Lehigh Hanson Plant Achieves Energy Star Challenge
- Published: Friday, 03 May 2013 16:53
By Mark S. Kuhar
Lehigh Hanson Inc., Irving, Texas, announced that its Mission Valley Rock plant in Sunol, Calif., is the first aggregates production site to achieve the U.S. Environmental Protection Agency's Energy Star Challenge for Industry. The Mission Valley Rock plant reduced its energy intensity by 12.2 percent within one year. This accomplishment is equivalent to 28,987 mmBtus of annual source energy avoided and 817 MT of annual CO2e avoided.

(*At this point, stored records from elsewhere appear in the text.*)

LiSbZr in P4/nmm, (112) face by DFT (r2SCAN) => E_vac − E_F 3.38 eV
TaV3C in Pnma, (103) surface by DFT-PBEsol => E_vac − E_F 4.28 eV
{"compound": "Ag3ClBr2", "space_group": "P-3m1", "method": "HSE06@PBE", "calculated minimum vertical band gap [eV]": 2.262}
{"compound": "vacancy-ordered double perovskite Rb2SnBr6", "space_group": "Fm-3m", "system": "-2.25% biaxial strain in the (001) plane", "method": "r²SCAN", "remark": "doubtful", "hole effective mass (harmonic mean over directions) [m_0]": 1.062}
{"compound": "ordered Si2.5Ge0.5Sb4", "space_group": "#6", "system": "[100] axis strained uniaxially by +2%", "method": "SCAN", "remark": "doubtful", "DOS within ~0.4 eV of E_F [states/eV per atom]": 0.295}
{"compound": "ordered Mo0.25W0.75S0.5Se1.5", "system": "nanosheet, strained -3% along both in-plane axes", "method": "GFN1-xTB (tight binding)", "calculated minimum vertical band gap [eV]": 1.855}
{"compound": "Bi5SbSe4Te5", "space_group": "#8", "method": "LDA", "remark": "doubtful: it includes the strain energy of another functional's geometry", "formation energy [eV atom⁻¹]": -0.2}
{"compound": "ScTe", "space_group": "#225", "method": "PBE", "remark": "doubtful: it includes the strain energy of another functional's geometry", "formation energy [eV atom⁻¹]": -1.1}
{"compound": "D022 NbGa3", "method": "PET-MAD-S 1.6 (machine-learned potential)", "softest optical mode frequency at q = 0 (negative if unstable) [cm-1]": 92.76}
{"compound": "AuSbSSe", "space_group": "R3m", "system": "at 4 GPa", "method": "LAK", "atomic volume [Å^3/atom]": 27}
{"compound": "AlBP2", "space_group": "#164", "system": "under 2 GPa", "method": "PBE+D3(BJ)", "DOS within ~0.2 eV of E_F [states/eV per atom]": 0.292}
{"compound": "ordered Mg0.25Cd0.25Zn0.5Te", "space_group": "#8", "system": "-0.75% isotropic strain within the (001) plane", "method": "GLLB-SC", "calculated band gap [eV]": 2.1}
{"compound": "B6N5P", "space_group": "#187", "method": "r2SCAN+D3(BJ)", "unit-cell edge length a [Å]": 2.646, "c [Å]": 20.23, "ρ_calc [g/cm^3]": 2.246, "mean distance to the closest neighbouring atom [Å]": 1.527, "minimum first-shell coordination distance d_min of B [Å]": 1.527, "longest center-to-vertex distance in the B coordination polyhedron [Å]": 1.527}
{"compound": "GeTe", "space_group": "#225", "system": "at the lattice parameters of MnTe", "method": "PBE", "compression modulus [GPa]": 73, "measured": "unstrained GeTe (rhombohedral, R3m): bulk modulus 38.7 GPa (ceramic, 300 K, derived from ultrasonic sound velocities)"}
{"compound": "CdZnS2", "space_group": "P3m1", "method": "r²SCAN", "softest optical mode frequency at q = 0 (negative if unstable) [cm-1]": 53.03}
{"compound": "TiSiS4", "space_group": "#3", "method": "PBE", "m_e* [m_0]": 1.00}
{"compound": "cubic CsGeBr3", "method": "SCAN", "m_e* [m_0]": 0.11}
{"compound": "B2 NiAl", "space_group": "#221", "method": "LDA", "DOS within ~0.2 eV of E_F [states/eV per atom]": 0.394, "average electron speed at the Fermi level [10⁵ m/s]": 7.305, "Voigt–Reuss–Hill shear modulus [GPa]": 83.33, "isotropic Young's modulus in the Voigt–Reuss–Hill (VRH) scheme [GPa]": 217.5, "elastic modulus C11 [GPa]": 240.8, "elastic modulus C12 [GPa]": 158.7, "measured": "shear modulus 71.5 GPa (polycrystal, 295 K), Young's modulus 184 GPa (single crystal, aggregate average of measured single-crystal constants), C11 204.6 GPa (single crystal), C12 143 GPa (B2, single crystal, 298 K)"}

DFT results

| crystal | symmetry | functional | mean density of states in a window of roughly ±0.2 eV centred on E<sub>F</sub> [states/eV per atom] |
|---|---|---|---|
| SnGaYSi | No. 123 | SG4 | 0.405 |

Calculated properties

At the HSE06 level, LiVTe2 [P6_3/mmc] (keeping the LiNbTe2 lattice) (remark: without LO-TO splitting) shows a highest phonon wavenumber at q = 0 (without LO–TO splitting) of 314 cm⁻¹. According to GAM, LiRh2Mg [Fm-3m] has a wavenumber of the lowest-lying optical phonon at the Brillouin zone centre (negative if imaginary) of 138.4 cm⁻¹.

The EPA estimates the U.S. manufacturing industry is responsible for nearly 30 percent of greenhouse gas emissions in the United States and spends almost $100 billion annually on energy. Under the umbrella of the Energy Star Challenge for Industry, EPA is working with individual manufacturing sites and their parent companies to fight climate change through improvements in energy efficiency.
The Energy Star Challenge is a national call-to-action to improve energy efficiency of America’s commercial and industrial buildings by 10 percent or more.
Lehigh Hanson’s Mission Valley Rock plant was able to reduce its energy intensity by taking a holistic approach to reducing energy consumption. Plant management, with support from personnel at the company’s technical competency center in Irving, Texas, completed a comprehensive review of the major systems at the plant, including crushers, conveyors, pumps, screens, feeders, fans, heating, air compressors, etc.
Based on their findings, a number of energy-related projects were planned and implemented. The projects included a mix of equipment installations, such as hot oil economizers and variable speed drives, as well as process improvements and energy optimization strategies. The plant shifted certain production tasks to reduce loads at peak demand times and set monthly demand control targets.
“We are extremely proud of being the first aggregates production site to achieve the Energy Star Challenge for Industry,” said Tom Jackson, plant manager at the Mission Valley Rock facility. “By taking a good look at how and where we were consuming the most energy, we were able to develop and implement a comprehensive energy reduction plan that was realistic and attainable.”
“Energy efficiency is a key aspect of Lehigh Hanson’s overall sustainability strategy,” said Tom Chizmadia, senior vice president of Government Affairs, Public Relations and Sustainability.
“Programs such as the EPA’s Energy Star Challenge for Industry provide our operations management teams with additional tools and resources to help identify areas for improving energy efficiency by managing energy strategically.”
Lehigh Hanson currently has 10 additional aggregates facilities participating in the Energy Star Challenge for Industry and expects more of its plants to join the program in the near future. The company operates more than 200 aggregates plants in the U.S.